When my daughter was in elementary school, I purposely didn’t put chemicals in her hair. Her hair was so thick and curly that it took me over 4 hours to do it from washing to securing it with twists with rubber bands and barrettes. Never did learn the art of braiding. And she also wore an Afro in elementary school. She had a hard time from her classmates because of what they heard their mothers say. She would cry and ask me to put something in it because the other Black girls tormented her and asked questions like, “What do you think this is, the “80’s?” We laugh about that now because she knows that they didn’t even know which decade to ask about.
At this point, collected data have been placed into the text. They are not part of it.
| Cs a | 0.7211 | 0.0213 | 0.6893 | 0.0272 | 0.0431 | 0.0800 | 0.0501 | 3.95 |
| Cs a | 0.7872 | 0.2500 | 0.0055 | 0.0325 | 0.0394 | 0.0521 | 0.0413 | 3.26 |
| Cs a | 0.1865 | 0.9694 | 0.2987 | 0.0321 | 0.0385 | 0.0675 | 0.0460 | 3.63 |
| Cs a | 0.9830 | 0.4944 | 0.5765 | 0.0455 | 0.0470 | 0.1003 | 0.0643 | 5.07 |
| Cs a | 0.4462 | 0.4325 | 0.3458 | 0.0349 | 0.0541 | 0.0900 | 0.0597 | 4.71 |
| Cs a | 0.4535 | 0.5241 | 0.7071 | 0.0395 | 0.0507 | 0.0949 | 0.0617 | 4.87 |
| Au a | 0.7966 | 0.6168 | 0.8890 | 0.0356 | 0.0471 | 0.0691 | 0.0506 | 3.99 |
| Au a | 0.7415 | 0.8789 | 0.1724 | 0.0300 | 0.0446 | 0.0694 | 0.0480 | 3.79 |
| Au a | 0.4353 | 0.5098 | 0.0276 | 0.0345 | 0.0393 | 0.0832 | 0.0523 | 4.13 |
| Au a | 0.8971 | 0.6842 | 0.2946 | 0.0414 | 0.0486 | 0.0551 | 0.0484 | 3.82 |
| Tl a | 0.0965 | 0.3902 | 0.1387 | 0.0404 | 0.0471 | 0.0690 | 0.0522 | 4.12 |

| T (K) | Mean U of Cl | Mean U of K | Mean U of Zn | Mean U of Cs | Mean U of Au | Mean U of Tl |
| --- | --- | --- | --- | --- | --- | --- |
| 0 | 0.0050 | 0.0065 | 0.0032 | 0.0033 | 0.0025 | 0.0027 |
| 100 | 0.0184 | 0.0232 | 0.0136 | 0.0182 | 0.0168 | 0.0176 |
| 200 | 0.0354 | 0.0450 | 0.0264 | 0.0360 | 0.0333 | 0.0348 |
| 300 | 0.0526 | 0.0671 | 0.0393 | 0.0538 | 0.0498 | 0.0522 |
| 400 | 0.0699 | 0.0892 | 0.0523 | 0.0717 | 0.0664 | 0.0695 |
| 600 | 0.1046 | 0.1336 | 0.0783 | 0.1075 | 0.0995 | 0.1043 |
| 900 | 0.1568 | 0.2003 | 0.1173 | 0.1612 | 0.1493 | 0.1563 |

The harmonic mean square displacement along one direction in S18, averaged over directions and over each element's atoms. What remains at 0 K is zero-point motion.

#### The strongest X-ray line, worked through

For 0 0 1, d = 13.3404 Å, so 2θ = 6.62° and sin θ/λ = 0.0375 per Å. Each element's sum is over its atoms in the calculated cell of 42, and holds their phases and thermal factors.

| Element | f (electrons) | Sum, real part | Imaginary part |
| --- | --- | --- | --- |
| Cl | 16.72 | −0.019 | −0.248 |
| K | 18.52 | 0.972 | −0.203 |
| Zn | 29.65 | −1.086 | −0.895 |
| Cs | 54.13 | −1.380 | −0.534 |
| Au | 78.38 | 1.931 | 1.369 |
| Tl | 80.30 | 0.641 | 0.762 |

Adding f times each sum gives |F| = 154.8 electrons. The line's strength is |F|² times the number of equivalent reflections, 2, times the Lorentz and polarisation factor (1 + cos²2θ)/(sin²θ·cos θ) = 596.9. Neutrons have the same form without the factor 1 + cos²2θ.

#### Lines

From 2θ = 3.1° to 70°, 747 distinct reflections reach 1% of the strongest for X-rays or for neutrons. These are the 150 strongest. Reflections that overlap are listed apart.

| h k l | d (Å) | 2θ (°) | Equivalents | X-ray F (electrons) | X-ray strength (strongest = 100) | Neutron F (fm) | Neutron strength (strongest = 100) |
| --- | --- | --- | --- | --- | --- | --- | --- |
| 0 0 1 | 13.3404 | 6.62 | 2 | 154.8 | 100.0 | 11.8 | 11.2 |
| 0 1 0 | 10.0822 | 8.76 | 2 | 110.2 | 28.9 | 19.0 | 16.8 |
| 1 0 0 | 9.3157 | 9.49 | 2 | 101.0 | 20.7 | 8.2 | 2.6 |
| 1 0 1 | 8.7005 | 10.16 | 2 | 37.1 | 2.4 | 15.6 | 8.5 |
| 0 1 −1 | 7.4725 | 11.83 | 2 | 126.8 | 20.8 | 18.3 | 8.6 |
| 1 −1 0 | 6.9131 | 12.80 | 2 | 115.5 | 14.8 | 12.2 | 3.3 |
| 1 0 −1 | 6.8886 | 12.84 | 2 | 148.5 | 24.2 | 35.3 | 27.1 |
| 1 1 0 | 6.7734 | 13.06 | 2 | 114.5 | 13.9 | 26.6 | 14.8 |
| 1 −1 1 | 6.3165 | 14.01 | 2 | 124.6 | 14.3 | 28.9 | 15.3 |
| 1 0 2 | 6.1856 | 14.31 | 2 | 182.9 | 29.5 | 50.3 | 44.5 |
| 0 1 2 | 6.0402 | 14.65 | 2 | 111.5 | 10.4 | 14.7 | 3.6 |
| 1 1 2 | 5.6339 | 15.72 | 2 | 150.4 | 16.5 | 20.6 | 6.2 |
| 1 1 −1 | 5.4393 | 16.28 | 2 | 132.0 | 11.8 | 35.9 | 17.5 |
| 0 2 0 | 5.0411 | 17.58 | 2 | 106.0 | 6.5 | 32.7 | 12.5 |
| 0 2 1 | 4.9959 | 17.74 | 2 | 185.3 | 19.5 | 34.1 | 13.4 |
| 1 −1 2 | 4.9726 | 17.82 | 2 | 168.1 | 15.9 | 16.0 | 2.9 |
| 2 0 0 | 4.6579 | 19.04 | 2 | 129.9 | 8.3 | 26.6 | 7.1 |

And we know they heard the discussion at home or from an adult because they were in the 2nd grade!

I vividly remember numerous “stylists” coming up to me and giving me their cards, saying “you need my help in fixing your daughter’s hair”. I politely thanked them and continued doing what I was doing. Yes, it still took me the 4 h ours to do her hair but I was well invested in the process. Nothing was going to stop me from helping her to love herself and her hair.

Gabrielle and I had a little ritual. Every time I did her hair, we watched movies. It became a time of bonding that I could never replace. We still discuss those movies and there are times when we say no words and play those movies. Her hair journey has become a part of “our” journey has become a critical facet of our Mother and Daughter journey. Our love blossomed in the garden of her curls!

I also knew where we were headed with her natural hair. I refused to do anything with her hair that wasn’t natural because I was determined to “change the narrative” for her about hair. I was focused on her loving every part; every braid and every curl of her luscious, curly glory!  I knew that one day, she would thank me.

And today, at 21, she has. She now wears her hair shorter but the message is still the same.